## Assignment
Using the text below on the possible indictment of Trump, please answer these questions, marking your answers (a), (b) and (c).
(a) On which platform did Trump write that he expects to be arrested Tuesday?
(b) What day did Manhattan prosecutors request for a sit-down, according to the source cited by Fox News?
(c) Who made the $130,000 hush money payment?

## Text provided
☆ ☆ ☆ ☆ ☆
Trump on Saturday morning wrote on his Truth Social platform that he expects to be arrested Tuesday. At the end of an all-caps post criticizing Bragg and proclaiming his innocence, he wrote: “THE FAR & AWAY LEADING REPUBLICAN CANDIDATE & FORMER PRESIDENT OF THE UNITED STATES OF AMERICA, WILL BE ARRESTED ON TUESDAY OF NEXT WEEK. PROTEST, TAKE OUR NATION BACK!”
Despite Trump’s assertion, the timing remains unclear. A Trump spokesperson subsequently told The New York Times that Trump did not have direct knowledge of an indictment coming Tuesday.
Fox News reported Friday that Manhattan prosecutors had requested a meeting with law enforcement to discuss logistics surrounding the possible indictment of Trump. The former president has around-the-clock Secret Service protection, raising questions about how routine procedures — such as fingerprinting — would work amid a coterie of armed guards and obvious security concerns surrounding an ex-president. Fox News, citing a source, said that Manhattan prosecutors had requested a sit-down Thursday to “discuss logistics for some time next week, which would mean that they are anticipating an indictment next week.”
It is thought that the possible indictment will relate to a $130,000 hush money payment made to porn Actress Stormy Daniels in October 2016. Daniels was poised to go public with her allegation that she and Trump had a sexual encounter some 10 years. Michael Cohen, Trump’s former fixer, made the payment. Cohen pleaded guilty in 2018 to illegally paying off two women “at the direction” of Trump.
☆ ☆ ☆ ☆ ☆
## Raw data
Task: estimate the DFT (r2SCAN) result for Y3ScO6 (Ia-3).
Answer: highest lattice vibrational frequency 634 cm-1, zone-center wavenumber ν_LO of the highest longitudinal mode 634 cm-1, centroid of the phonon DOS 331 cm-1, Debye temperature from the mean lattice vibrational frequency 636 K, maximum phonon gap 25 cm-1 and zero-point vibrational energy (ZPVE) 61.6 meV/atom

Task: estimate the DFT (r2SCAN) result for Ag2ZnSiSe4 (No. 82).
Answer: highest lattice vibrational frequency 416 cm-1, zone-center wavenumber ν_LO of the highest longitudinal mode 413 cm-1, centroid of the phonon DOS 156 cm-1, Debye temperature from the mean lattice vibrational frequency 299 K, maximum phonon gap 156 cm-1 and zero-point vibrational energy (ZPVE) 29.0 meV/atom

Task: estimate the r2SCAN+rVV10 result for YBi2Cu2O4Se2 (No. 139).
Answer: highest lattice vibrational frequency 576 cm-1, centroid of the phonon DOS 228 cm-1, Debye temperature from the mean lattice vibrational frequency 437 K, maximum phonon gap 0 cm-1, zero-point vibrational energy (ZPVE) 42.4 meV/atom and constant-volume specific heat (Cv, 298 K) 0.282 kJ/(kg K)
Experimentally, it has a Debye temperature of 239 K (from the low-temperature heat capacity, on a polycrystal).

Q: What does DFT (r2SCAN) give for Ag2CuPS4 (No. 82)?
A: The highest lattice vibrational frequency is 510 cm-1, the zone-center wavenumber ν_LO of the highest longitudinal mode is 507 cm-1, the centroid of the phonon DOS is 207 cm-1, the Debye temperature from the mean lattice vibrational frequency is 397 K, the maximum phonon gap is 87 cm-1 and the zero-point vibrational energy (ZPVE) is 38.4 meV/atom.

Q: What does DFT (r2SCAN) give for KSmHP3O10 (P-1)?
A: The highest lattice vibrational frequency is 2866 cm-1, the zone-center wavenumber ν_LO of the highest longitudinal mode is 2866 cm-1, the centroid of the phonon DOS is 557 cm-1, the Debye temperature from the mean lattice vibrational frequency is 1068 K, the maximum phonon gap is 1493 cm-1 and the zero-point vibrational energy (ZPVE) is 103.5 meV/atom.

Task: estimate the r2SCAN+U result for alpha-Sr2VO4.
Answer: highest lattice vibrational frequency 777 cm-1, zone-center wavenumber ν_LO of the highest longitudinal mode 682 cm-1, centroid of the phonon DOS 303 cm-1, Debye temperature from the mean lattice vibrational frequency 581 K, maximum phonon gap 0 cm-1 and zero-point vibrational energy (ZPVE) 56.3 meV/atom

Q: What does r2SCAN+rVV10 give for Cs2Ag2TiS4 (P42/mcm)?
A: The highest lattice vibrational frequency is 431 cm-1, the centroid of the phonon DOS is 165 cm-1, the Debye temperature from the mean lattice vibrational frequency is 317 K, the maximum phonon gap is 92 cm-1, the zero-point vibrational energy (ZPVE) is 30.8 meV/atom and the constant-volume specific heat (Cv, 298 K) is 0.317 kJ/(kg K).

Task: estimate the r2SCAN+rVV10 result for Ag2PtF6 (R-3).
Answer: highest lattice vibrational frequency 604 cm-1, zone-center wavenumber ν_LO of the highest longitudinal mode 604 cm-1, centroid of the phonon DOS 251 cm-1, Debye temperature from the mean lattice vibrational frequency 481 K, maximum phonon gap 233 cm-1 and zero-point vibrational energy (ZPVE) 46.7 meV/atom

Q: What does r2SCAN+U give for MnFe(PO4)2 (No. 31)?
A: The highest lattice vibrational frequency is 1208 cm-1, the zone-center wavenumber ν_LO of the highest longitudinal mode is 1205 cm-1, the centroid of the phonon DOS is 493 cm-1, the Debye temperature from the mean lattice vibrational frequency is 946 K, the maximum phonon gap is 218 cm-1 and the zero-point vibrational energy (ZPVE) is 91.7 meV/atom.

Q: What does DFT (r2SCAN) give for AlN (No. 216)?
A: The highest lattice vibrational frequency is 911 cm-1, the zone-center wavenumber ν_LO of the highest longitudinal mode is 911 cm-1, the centroid of the phonon DOS is 532 cm-1, the Debye temperature from the mean lattice vibrational frequency is 1021 K, the maximum phonon gap is 53 cm-1 and the zero-point vibrational energy (ZPVE) is 99.0 meV/atom.
In experiments on it, the zone-centre LO phonon is 902 cm⁻¹ (zincblende). In experiments on AlN (hexagonal, P63mc), the Debye temperature is 950 K (from elastic constants, from polycrystalline elastic constants).

Q: What does DFT (r2SCAN) give for NbCrSi (P-62m)?
A: The highest lattice vibrational frequency is 478 cm-1, the centroid of the phonon DOS is 255 cm-1, the Debye temperature from the mean lattice vibrational frequency is 489 K, the maximum phonon gap is 59 cm-1, the zero-point vibrational energy (ZPVE) is 47.4 meV/atom and the constant-volume specific heat (Cv, 298 K) is 0.377 kJ/(kg K).

Task: estimate the DFT (r2SCAN) result for KH2PO4 (No. 43).
Answer: highest lattice vibrational frequency 2638 cm-1, zone-center wavenumber ν_LO of the highest longitudinal mode 2638 cm-1, centroid of the phonon DOS 730 cm-1, Debye temperature from the mean lattice vibrational frequency 1400 K, maximum phonon gap 1082 cm-1 and zero-point vibrational energy (ZPVE) 135.7 meV/atom
Experimentally, KH2PO4 (I-42d) has a Debye temperature of 237 K (from elastic constants).

Q: What does r2SCAN+rVV10 give for CsLuS2 (No. 166)?
A: The highest lattice vibrational frequency is 297 cm-1, the zone-center wavenumber ν_LO of the highest longitudinal mode is 297 cm-1, the centroid of the phonon DOS is 156 cm-1, the Debye temperature from the mean lattice vibrational frequency is 300 K, the maximum phonon gap is 41 cm-1 and the zero-point vibrational energy (ZPVE) is 29.1 meV/atom.

Task: estimate the r2SCAN+rVV10 result for stannite-type Cu2CdGeTe4 (remark: may be too low, without LO-TO splitting).
Answer: highest lattice vibrational frequency 232 cm-1

Task: estimate the r2SCAN+rVV10 result for SnSe (No. 87).
Answer: highest lattice vibrational frequency 216 cm-1 and zone-center wavenumber ν_LO of the highest longitudinal mode 210 cm-1

Task: estimate the DFT (r2SCAN) result for EuNi2As2 (No. 139).
Answer: highest lattice vibrational frequency 239 cm-1, centroid of the phonon DOS 146 cm-1, Debye temperature from the mean lattice vibrational frequency 280 K, maximum phonon gap 0 cm-1, zero-point vibrational energy (ZPVE) 27.2 meV/atom and constant-volume specific heat (Cv, 298 K) 0.283 kJ/(kg K)

Task: estimate the r2SCAN+rVV10 result for tetradymite-type Bi2Te2Se (R-3m).
Answer: highest lattice vibrational frequency 160 cm-1, zone-center wavenumber ν_LO of the highest longitudinal mode 158 cm-1, centroid of the phonon DOS 89 cm-1, Debye temperature from the mean lattice vibrational frequency 171 K, maximum phonon gap 0 cm-1 and zero-point vibrational energy (ZPVE) 16.6 meV/atom

Q: What does r2SCAN+rVV10 give for K2NaBP2 (No. 12)?
A: The highest lattice vibrational frequency is 1177 cm-1, the zone-center wavenumber ν_LO of the highest longitudinal mode is 1177 cm-1, the centroid of the phonon DOS is 230 cm-1, the Debye temperature from the mean lattice vibrational frequency is 441 K, the maximum phonon gap is 621 cm-1 and the zero-point vibrational energy (ZPVE) is 42.7 meV/atom.

Task: estimate the DFT (r2SCAN) result for Ba3Ho2Cu2PtO10 (No. 12).
Answer: highest lattice vibrational frequency 653 cm-1, zone-center wavenumber ν_LO of the highest longitudinal mode 641 cm-1, centroid of the phonon DOS 286 cm-1, Debye temperature from the mean lattice vibrational frequency 549 K, maximum phonon gap 0 cm-1 and zero-point vibrational energy (ZPVE) 53.2 meV/atom

Q: What does DFT (r2SCAN) give for Tm2Ni2Al (Immm)?
A: The highest lattice vibrational frequency is 318 cm-1, the centroid of the phonon DOS is 150 cm-1, the Debye temperature from the mean lattice vibrational frequency is 287 K, the maximum phonon gap is 51 cm-1, the zero-point vibrational energy (ZPVE) is 27.8 meV/atom and the constant-volume specific heat (Cv, 298 K) is 0.245 kJ/(kg K).

Task: estimate the DFT (r2SCAN) result for Al4SnS7 (No. 7).
Answer: highest lattice vibrational frequency 527 cm-1, zone-center wavenumber ν_LO of the highest longitudinal mode 527 cm-1, centroid of the phonon DOS 264 cm-1, Debye temperature from the mean lattice vibrational frequency 507 K, maximum phonon gap 22 cm-1 and zero-point vibrational energy (ZPVE) 49.2 meV/atom

Task: estimate the DFT (r2SCAN) result for Zn3As2O6 (No. 55).
Answer: highest lattice vibrational frequency 812 cm-1, centroid of the phonon DOS 336 cm-1, Debye temperature from the mean lattice vibrational frequency 644 K, maximum phonon gap 82 cm-1, zero-point vibrational energy (ZPVE) 62.5 meV/atom and constant-volume specific heat (Cv, 298 K) 0.482 kJ/(kg K)

Task: estimate the r2SCAN+rVV10 result for BaCaZnP2 (No. 36).
Answer: highest lattice vibrational frequency 341 cm-1, zone-center wavenumber ν_LO of the highest longitudinal mode 341 cm-1, centroid of the phonon DOS 171 cm-1, Debye temperature from the mean lattice vibrational frequency 328 K, maximum phonon gap 0 cm-1 and zero-point vibrational energy (ZPVE) 31.8 meV/atom

Q: What does DFT (r2SCAN) give for face-centered cubic Al?
A: The highest lattice vibrational frequency is 348 cm-1, the centroid of the phonon DOS is 231 cm-1, the Debye temperature from the mean lattice vibrational frequency is 443 K, the maximum phonon gap is 0 cm-1, the zero-point vibrational energy (ZPVE) is 42.9 meV/atom and the constant-volume specific heat (Cv, 298 K) is 0.829 kJ/(kg K).
As measured, it has a Debye temperature of 398 K (calorimetric, fitted to heat capacity curve).

Task: estimate the DFT (r2SCAN) result for BaCN2 (R-3m).
Answer: highest lattice vibrational frequency 2149 cm-1 and zone-center wavenumber ν_LO of the highest longitudinal mode 2149 cm-1

Q: What does DFT (r2SCAN) give for TbVO4 (I41/amd)?
A: The highest lattice vibrational frequency is 971 cm-1, the zone-center wavenumber ν_LO of the highest longitudinal mode is 968 cm-1, the centroid of the phonon DOS is 385 cm-1, the Debye temperature from the mean lattice vibrational frequency is 738 K, the maximum phonon gap is 266 cm-1 and the zero-point vibrational energy (ZPVE) is 71.6 meV/atom.

Task: estimate the DFT (r2SCAN) result for CaScAlSiO6 (No. 14).
Answer: highest lattice vibrational frequency 1044 cm-1, centroid of the phonon DOS 449 cm-1, Debye temperature from the mean lattice vibrational frequency 861 K, maximum phonon gap 95 cm-1, zero-point vibrational energy (ZPVE) 83.5 meV/atom and constant-volume specific heat (Cv, 298 K) 0.723 kJ/(kg K)

Q: What does DFT (r2SCAN) give for Cs2ZrF6 (No. 164)?
A: The highest lattice vibrational frequency is 570 cm-1, the centroid of the phonon DOS is 204 cm-1, the Debye temperature from the mean lattice vibrational frequency is 392 K, the maximum phonon gap is 209 cm-1, the zero-point vibrational energy (ZPVE) is 38.0 meV/atom and the constant-volume specific heat (Cv, 298 K) is 0.424 kJ/(kg K).

Q: What does DFT (r2SCAN) give for YCoC (No. 131) (remark: may be too low, without LO-TO splitting)?
A: The highest lattice vibrational frequency is 853 cm-1.

Q: What does DFT (r2SCAN) give for NaHF2 (No. 58)?
A: The highest lattice vibrational frequency is 1967 cm-1, the zone-center wavenumber ν_LO of the highest longitudinal mode is 1967 cm-1, the centroid of the phonon DOS is 510 cm-1, the Debye temperature from the mean lattice vibrational frequency is 978 K, the maximum phonon gap is 543 cm-1 and the zero-point vibrational energy (ZPVE) is 94.8 meV/atom.

Q: What does r2SCAN+U give for NiInGaF6 (No. 149)?
A: The highest lattice vibrational frequency is 519 cm-1, the zone-center wavenumber ν_LO of the highest longitudinal mode is 513 cm-1, the centroid of the phonon DOS is 259 cm-1, the Debye temperature from the mean lattice vibrational frequency is 496 K, the maximum phonon gap is 29 cm-1 and the zero-point vibrational energy (ZPVE) is 48.1 meV/atom.

Q: What does r2SCAN+U give for BiNi2FeO6 (No. 146)?
A: The highest lattice vibrational frequency is 631 cm-1, the zone-center wavenumber ν_LO of the highest longitudinal mode is 612 cm-1, the centroid of the phonon DOS is 340 cm-1, the Debye temperature from the mean lattice vibrational frequency is 653 K, the maximum phonon gap is 15 cm-1 and the zero-point vibrational energy (ZPVE) is 63.3 meV/atom.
☆ ☆ ☆ ☆ ☆
## Task solution
(a) Truth Social
(b) Thursday
(c) Michael Cohen, Trump's former fixer